Being from an Asian culture, I really worried about the reactions of others. How would our families react? Would I be blamed? Would he even be loved? I was grateful that both our families embraced our new journey and were our pillars of support and continue to be. Saajan is the apple of their eye and he is showered with so much love. We are so grateful to have an army of support behind us.

We did have the odd comment such as “we’ll pray he’ll get better” – though people mean well, it insinuates there is something wrong with Saajan. I use those opportunities to educate people that he’s not suffering, he’s happy, and that Down’s syndrome doesn’t require a cure.

Being someone that is a believer in God, my faith has always remained strong and I have always taken comfort in visiting the Gurdwara (Sikh temple). One of my biggest fears when Saajan was born was how he would fit in with the Sikh community. I struggled to bring myself to go to the Gurdwara as I worried about the stares, the unsaid words and the ignorance. However with time, I realised that it was me holding us back. Sometimes the fear and anxiety of how we think something will be, is far worse than the actual event.

I had to remind myself of the foundations of Sikhism and all that Guru Nanak Dev Ji (the first Guru) taught – we are all a creation of God and we are all equal regardless of any difference. By reminding myself of this daily, I felt more and more comfortable with the idea of taking Saajan – he has as much of a right to be there as anyone else.

Initially, I’d only take him if my husband was with me – he has always been a lot more confident than me with facing the world primarily because he isn’t scanning for people’s reactions! We now go to the temple frequently and I feel as much a part of the Sikh community as I ever have. No one has ever actually ever said anything negative to us at the temple, but I’m aware that as he gets older, there may be questions, and stares, but I’ll cross that bridge when it comes. I want the sangat (congregation) to grow with Saajan and to know him for who he is.

He loves going to the temple just as much as me – the enormity of the congregation hall, the harmony of the kirtan and the taste of the langar (free food for all those that visit the Gurdwara). My hope for the future is that he’ll participate in seva (selfless service) at the Gurdwara for example by helping to wash the dishes just like his big brother does. I truly believe the Gurdwara and other places of worship are a great setting for people with additional needs to be able to develop life skills.

Recently, Sri Guru Singh Sabha Gurdwara, Southall – our “home” Gurdwara and Ramgharia Gurdwara, Oswald Road, have supported us in raising awareness by supporting the #DownRightAmazing campaign that Saajan is a part of. This is a breakthrough for us as although I feel it’s harder to educate the older generation, our generation is certainly more clued on about additional needs and are more willing to learn and in turn more accepting. By having the support of Sikh temples, Saajan will be able to help educate and burst misconceptions and I hope will make it an inclusive environment by embracing all that Sikhism teaches us...

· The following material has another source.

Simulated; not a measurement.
{"material": "P4/nmm BiOCl(001) on Fm-3m NiSi₂(110)", "what": "A dielectric film's permittivity, and the inverse capacitance of its ideal interface, calculated in r²SCAN+rVV10", "check_against_measurements": "The interface capacitance from this method failed its check against measurements, so it is only an ideal, abrupt interface's and shouldn't be taken for a real device's. On six measured capacitors it did worse than guessing, being about 60 m²/F too low for two of amorphous Al₂O₃, for which sapphire stood in, and from 7 too low to 9 too high for the others. The permittivities were far better than guessing, but also missed the bars that were set beforehand: the static one through a few crystals with soft modes, and the electronic one narrowly.", "cell": {"method": "Both lattices are from r²SCAN+rVV10 in VASP, and the electrode is strained to fit the film. This is the pair's smallest fit, whose faces needn't be those that would grow. The learned potential PET-MAD, with D3's dispersion, relaxed 32 placings and chose the endings and how the two lie. r²SCAN+rVV10 in our DFT code then relaxed the stack to 0.01 eV/Å, within any symmetry that it nearly had, and with the electrode's last 3 Å held where that potential left it. The DFT runs have no spin. It wasn't searched for unstable modes, and nothing tests whether the two would react.", "film": {"bulk_lattice_lengths_A": [3.893, 3.893, 7.352], "atoms": 120, "thickness_between_outer_atoms_A": 34.7, "plane_at_the_interface_before_relaxing": "4 Cl"}, "electrode": {"bulk_lattice_lengths_A": [5.375, 5.375, 5.375], "atoms": 45, "thickness_between_outer_atoms_A": 7.8, "plane_at_the_interface_before_relaxing": "3 Ni and 6 Si", "strain_in_the_plane": "+2.4% and −3.4%"}, "shortest_distance_across": "3.06 Å, from the electrode's Ni to the film's Cl"}, "with_frozen_ions": {"method": "r²SCAN+rVV10, with electrons and then holes drawn in by a charged sheet over the film. The ions are frozen.", "program": "our DFT code", "no_value": "The gate changed the filling of the film's own levels by more than our limit, which is 2% of the added carriers, with both electrons and holes. That says nothing of a real stack's leakage, since this functional's gaps are too narrow and the levels may belong to the film's cut faces."}, "bulk_crystal": {"method": "The dielectric response of the film's bulk crystal in r²SCAN+rVV10, along the film's normal, at 0 K and in a fixed cell", "program": "our DFT code", "known_error": "Against measurements, the electronic value was 5% too high on average (41 crystals). The static one was a median of 5% off (43), but up to 60% too high where a mode is soft, and over three times too high in rutile.", "pressure_at_this_lattice_GPa": -0.1, "static_permittivity": 11.8, "electronic_permittivity": 4.77}, "structure": {"about": "As relaxed above. The first 120 atoms are the film's.", "cell_in_the_plane_A": [[3.893, 0.0], [0.0, 15.572]], "symbols": "Cl Bi O O Bi Cl Cl Bi O O Bi Cl Cl Bi O O Bi Cl Cl Bi O O Bi Cl Cl Bi O O Bi Cl Cl Bi O O Bi Cl Cl Bi O O Bi Cl Cl Bi O O Bi Cl Cl Bi O O Bi Cl Cl Bi O O Bi Cl Cl Bi O O Bi Cl Cl Bi O O Bi Cl Cl Bi O O Bi Cl Cl Bi O O Bi Cl Cl Bi O O Bi Cl Cl Bi O O Bi Cl Cl Bi O O Bi Cl Cl Bi O O Bi Cl Cl Bi O O Bi Cl Cl Bi O O Bi Cl Ni Si Si Ni Si Si Ni Si Si Ni Si Si Ni Si Si Ni Si Si Ni Si Si Ni Si Si Ni Si Si Ni Si Si Ni Si Si Ni Si Si Ni Si Si Ni Si Si Ni Si Si", "positions_A": "1.95 -0.01 51.42; 3.89 1.93 50.05; 3.89 -0.01 48.80; 1.95 1.93 48.80; 1.95 -0.01 47.55; 0.00 1.93 46.22; 1.95 -0.01 44.02; 0.00 1.93 42.69; 0.00 -0.01 41.44; 1.95 1.93 41.44; 1.95 -0.01 40.19; 0.00 1.93 38.86; 1.95 -0.01 36.66; 0.00 1.93 35.34; 0.00 -0.01 34.08; 1.95 1.93 34.08; 1.95 -0.01 32.83; 0.00 1.93 31.50; 1.95 -0.01 29.31; 0.00 1.93 27.98; 0.00 -0.02 26.73; 1.95 1.93 26.73; 1.95 -0.02 25.48; 0.00 1.92 24.14; 1.95 -0.04 21.95; 3.89 1.93 20.65; 3.89 15.56 19.38; 1.95 1.93 19.41; 1.95 0.01 18.13; 0.00 1.95 16.82; 1.95 3.88 51.42; 3.89 5.82 50.05; 3.89 3.88 48.80; 1.95 5.82 48.80; 1.95 3.88 47.55; 0.00 5.82 46.22; 1.95 3.88 44.02; 0.00 5.82 42.69; 0.00 3.88 41.44; 1.95 5.82 41.44; 1.95 3.88 40.19; 0.00 5.82 38.86; 1.95 3.88 36.66; 0.00 5.82 35.34; 0.00 3.88 34.08; 1.95 5.82 34.08; 1.95 3.88 32.83; 0.00 5.82 31.50; 1.95 3.88 29.30; 0.00 5.83 27.98; 0.00 3.88 26.73; 1.95 5.83 26.73; 1.95 3.88 25.48; 0.00 5.83 24.14; 1.95 3.88 21.98; 3.89 5.83 20.65; 3.89 3.88 19.42; 1.95 5.83 19.41; 1.95 3.88 18.17; 0.00 5.81 16.82; 1.95 7.77 51.42; 3.89 9.72 50.05; 3.89 7.77 48.80; 1.95 9.72 48.80; 1.95 7.77 47.55; 0.00 9.72 46.22; 1.95 7.77 44.02; 0.00 9.72 42.69; 0.00 7.77 41.44; 1.95 9.72 41.44; 1.95 7.77 40.19; 0.00 9.72 38.86; 1.95 7.77 36.66; 0.00 9.72 35.34; 0.00 7.77 34.08; 1.95 9.72 34.08; 1.95 7.77 32.83; 0.00 9.72 31.50; 1.95 7.77 29.31; 0.00 9.72 27.98; 0.00 7.77 26.73; 1.95 9.72 26.73; 1.95 7.77 25.48; 0.00 9.72 24.14; 1.95 7.80 21.95; 3.89 9.72 20.60; 0.00 7.77 19.38; 1.95 9.73 19.34; 1.95 7.75 18.13; 0.00 9.67 16.72; 1.95 11.66 51.42; 3.89 13.61 50.05; 3.89 11.66 48.80; 1.95 13.61 48.80; 1.95 11.66 47.55; 0.00 13.61 46.22; 1.95 11.66 44.02; 0.00 13.61 42.69; 0.00 11.66 41.44; 1.95 13.61 41.44; 1.95 11.66 40.19; 0.00 13.61 38.86; 1.95 11.66 36.66; 0.00 13.61 35.34; 0.00 11.66 34.08; 1.95 13.61 34.08; 1.95 11.66 32.83; 0.00 13.61 31.50; 1.95 11.66 29.31; 0.00 13.61 27.98; 0.00 11.66 26.73; 1.95 13.61 26.73; 1.95 11.66 25.48; 0.00 13.60 24.14; 1.95 11.66 21.92; 3.89 13.61 20.60; 0.00 11.66 19.32; 1.95 13.60 19.34; 1.95 11.66 18.10; 0.00 13.66 16.72; 0.00 3.88 6.11; 1.95 2.53 6.00; 1.95 15.61 6.00; 1.95 1.28 8.06; 0.00 15.57 7.92; 0.00 2.57 7.92; 0.00 3.88 9.90; 1.95 2.58 9.90; 1.95 15.54 9.89; 1.95 1.27 11.75; 0.00 15.56 11.87; 0.00 2.56 11.84; 0.00 3.88 13.67; 1.95 2.54 13.74; 1.95 0.05 13.78; 0.00 14.26 6.11; 1.95 12.91 6.00; 1.95 10.42 6.00; 1.95 11.66 8.06; 0.00 10.38 7.92; 0.00 12.95 7.92; 0.00 14.26 9.90; 1.95 12.97 9.89; 1.95 10.36 9.89; 1.95 11.66 11.74; 0.00 10.37 11.86; 0.00 12.95 11.86; 0.00 14.26 13.73; 1.95 12.90 13.74; 1.95 10.43 13.74; 0.00 9.07 6.11; 1.95 7.72 6.00; 1.95 5.23 6.00; 1.95 6.47 8.06; 0.00 5.19 7.92; 0.00 7.76 7.92; 0.00 9.07 9.90; 1.95 7.78 9.89; 1.95 5.17 9.90; 1.95 6.49 11.75; 0.00 5.20 11.84; 0.00 7.77 11.87; 0.00 9.07 13.73; 1.95 7.70 13.78; 1.95 5.22 13.74"}, "run_times": ["structure search with the learned potential PET-MAD and D3 (165 atoms): 307 s on 16 vCPUs (AMD EPYC).", "r²SCAN+rVV10 relaxation of the stack in our DFT code (165 atoms): 534 s on 16 vCPUs (AMD EPYC).", "r²SCAN+rVV10 gating of the stack with frozen ions in our DFT code, 2 runs (165 atoms): 845 to 926 s each on 16 vCPUs (AMD EPYC).", "r²SCAN+rVV10 dielectric response of the bulk crystal in our DFT code (6 atoms): 39 s on 16 vCPUs (AMD EPYC)."]}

...He’s slowed our lives right down and we are able to really be grateful for all the small things in life. He is exactly what our family needed but didn’t know. He IS perfect. He has enriched our lives more than I ever could have imagined the day he was born. Our lives aren’t over – they have only just begun. He has given us a new lease of life. We had a 1 in 100,000 chance of having a baby with Down’s syndrome – we were that 1, we hit the jackpot!

Saajan continues to prove to me that my fears were unfounded, HE is my greatest teacher. We are a pretty regular family, doing regular things and enjoying the ride! I worried about the impact having a child with Down’s syndrome would have on my family, but he has strengthen the relationship between my husband and I, he has given Arjun the opportunity to become the most well rounded human being and he has bought us all so incredibly close. Arjun and Saajan are literally each other’s breath – they are so close and they play and fight just like regular brothers – I had nothing to fear!

Our lives feel full, complete.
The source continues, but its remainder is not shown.